Re: [PATCH] drm/nouveau/gem: tolerate a buffer specified multiple times

From: Bryan O'Donoghue <pure.logic@nexus-software.ie>
To: Ilia Mirkin <imirkin@alum.mit.edu>
Cc: Peter Hurley <peter@hurleysoftware.com>,
	Timo Aaltonen <tjaalton@debian.org>,
	Emil Velikov <emil.l.velikov@gmail.com>,
	"linux-kernel@vger.kernel.org" <linux-kernel@vger.kernel.org>,
	"dri-devel@lists.freedesktop.org"
	<dri-devel@lists.freedesktop.org>,
	Ben Skeggs <bskeggs@redhat.com>,
	Maarten Lankhorst <maarten.lankhorst@canonical.com>
Subject: Re: [PATCH] drm/nouveau/gem: tolerate a buffer specified multiple times
Date: Fri, 31 Jul 2015 17:43:35 +0100	[thread overview]
Message-ID: <55BBA5B7.9040809@nexus-software.ie> (raw)
In-Reply-To: <CAKb7UvgyQ_6V2_xH2sxaJ5daDwXZNJ-5KAPTbtSaxHRQA1rABQ@mail.gmail.com>

On 31/07/15 17:36, Ilia Mirkin wrote:
> On Fri, Jul 31, 2015 at 6:27 AM, Bryan O'Donoghue
> <pure.logic@nexus-software.ie> wrote:
>> ah no... 2.4.60 is right...
>>
>> Yes so Ilia - I've switched out 2.4.60 as per your suggestion to 2.4.56
>> (getting the version numbers right :) ) and it's still definitely giving me
>> the multiple instances message.
>
> This is going to sound like a stupid question, but I'll ask anyways --
> you *did* restart chrome after changing libdrm versions, right?

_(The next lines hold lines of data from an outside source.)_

Relaxed structures: Ga2B2N3As

Hydrostatic pressure was applied to Ga2B2N3As. The atoms and the lattice relaxed at each pressure.

Ga2B2N3As (Pmm2), at 1 GPa, relaxed in rVV10:
{"group": "Pmm2", "cell": {"a": 3.096, "b": 6.818, "c": 5.422}, "sites": [["As", "1d", 0.5, 0.5, 0.8301], ["B", "1b", 0, 0.5, 0.0501], ["B", "1d", 0.5, 0.5, 0.451], ["Ga", "1a", 0, 0, 0.0016], ["Ga", "1c", 0.5, 0, 0.5027], ["N", "1a", 0, 0, 0.6701], ["N", "1b", 0, 0.5, 0.3235], ["N", "1c", 0.5, 0, 0.1709]]}

Ga2B2N3As (Pmm2), at 2 GPa, relaxed in rVV10:
{"group": "Pmm2", "cell": {"a": 3.091, "b": 6.649, "c": 5.415}, "sites": [["As", "1d", 0.5, 0.5, 0.831], ["B", "1b", 0, 0.5, 0.0512], ["B", "1d", 0.5, 0.5, 0.4519], ["Ga", "1a", 0, 0, 0.0005], ["Ga", "1c", 0.5, 0, 0.5017], ["N", "1a", 0, 0, 0.669], ["N", "1b", 0, 0.5, 0.3247], ["N", "1c", 0.5, 0, 0.1699]]}

Ga2B2N3As (Pmm2), at 3 GPa, relaxed in rVV10:
{"group": "Pmm2", "cell": {"a": 3.087, "b": 6.516, "c": 5.408}, "sites": [["As", "1d", 0.5, 0.5, 0.8303], ["B", "1b", 0, 0.5, 0.0505], ["B", "1d", 0.5, 0.5, 0.4511], ["Ga", "1a", 0, 0, 0.0011], ["Ga", "1c", 0.5, 0, 0.5024], ["N", "1a", 0, 0, 0.6697], ["N", "1b", 0, 0.5, 0.3242], ["N", "1c", 0.5, 0, 0.1707]]}

Ga2B2N3As (Pmm2), at 4 GPa, relaxed in rVV10:
{"group": "Pmm2", "cell": {"a": 3.082, "b": 6.406, "c": 5.402}, "sites": [["As", "1d", 0.5, 0.5, 0.829], ["B", "1b", 0, 0.5, 0.0494], ["B", "1d", 0.5, 0.5, 0.4497], ["Ga", "1a", 0, 0, 0.0023], ["Ga", "1c", 0.5, 0, 0.5035], ["N", "1a", 0, 0, 0.6709], ["N", "1b", 0, 0.5, 0.3232], ["N", "1c", 0.5, 0, 0.1719]]}
Relaxed surfaces of PtPb (P63/mmc)

Miller indices refer to the conventional cell with roughly a = 4.3 Å, c = 5.5 Å. A slab's termination, or an adsorbate's site, needn't be the most stable one. Unless it was free, the lattice is the bulk crystal's, which may come from another functional.

A (10-10) slab (4 Pb and 4 Pt atoms), relaxed in RPBE:
8
Lattice="4.4338 0 0 0 5.5937 0 0 0 20.8196" pbc="T T F"
Pb 0 4.195 7.342
Pt 2.217 0.016 8.564
Pt 2.217 2.781 8.564
Pb 0 1.398 9.74
Pb 2.217 4.195 11.079
Pt 0 2.813 12.256
Pt 0 5.578 12.256
Pb 2.217 1.398 13.477

A (10-10) slab with H added as an adsorbate (1 H, 8 Pb and 8 Pt atoms), relaxed in RPBE with the first 8 atoms held:
17
Lattice="4.4338 5.5937 0 -4.4338 5.5937 0 0 0 20.8196" pbc="T T F"
Pb 0 4.195 6.092
Pb 0 9.789 6.092
Pt -2.217 5.61 7.314
Pt 2.217 5.61 7.314
Pt -2.217 8.374 7.314
Pt 2.217 8.374 7.314
Pb 0 1.398 8.49
Pb 0 6.992 8.49
Pb -2.234 4.195 9.821
Pb 2.234 4.195 9.821
Pt 0 2.81 10.985
Pt 0 5.581 10.985
Pt 0 0.022 11.166
Pt 0 8.368 11.166
H 0 9.789 12.199
Pb -2.217 6.992 12.295
Pb 2.217 6.992 12.295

There are no stupid questions - just stupid answers like 'whaddya mean 
restart chrome'

Seriously though, I've restarted the machine each time I've tried to 
switch out those libraries, so it's definitely not that.

> I was going to mention that there were a handful of fixes in libdrm,
> potentially since 2.4.56 (I forget the exact versions), but if 2.4.60
> also fails, then that would have them.
>
> There was a final assert() added in 2.4.62, but that was to better
> isolate the cause of weirdo crashes (i.e. crash when the thing going
> wrong happens rather than stashing bad pointers for later very
> confusing dereference). Not GPU crashes.
>
> Just for your information,
>
> nouveau E[   PFIFO][0000:01:00.0] PFIFO: read fault at
> 0x0003e21000 [PAGE_NOT_PRESENT] from (unknown enum
> 0x00000000)/GPC0/(unknown enum 0x0000000f) on channel 0x007f80c000
> [unknown]
>
> means that there was VM fault from an unknown gpu unit (???) when
> reading some resource by the GPU.

OK, I was assuming it was a side effect of the -EINVAL when we get the 
multiple instances message.

> (The GPU has its own MMU.)
> Unfortunately this can happen for one of a million reasons, the
> biggest one being "unknown", but mesa definitely doesn't handle
> command submission failures particularly well... should probably add a
> "fail 1% of the time" thing to help fix that up.
>
> Do you have a reproducible way of achieving the multiple buffer on
> validation list thing? What GPU do you have? (Looking for a codename,
> not a marketing name... lspci should have it... GFxxx or GKxxx or

01:00.0 VGA compatible controller: NVIDIA Corporation GK107M [GeForce GT 
750M Mac Edition] (rev a1) (prog-if 00 [VGA controller])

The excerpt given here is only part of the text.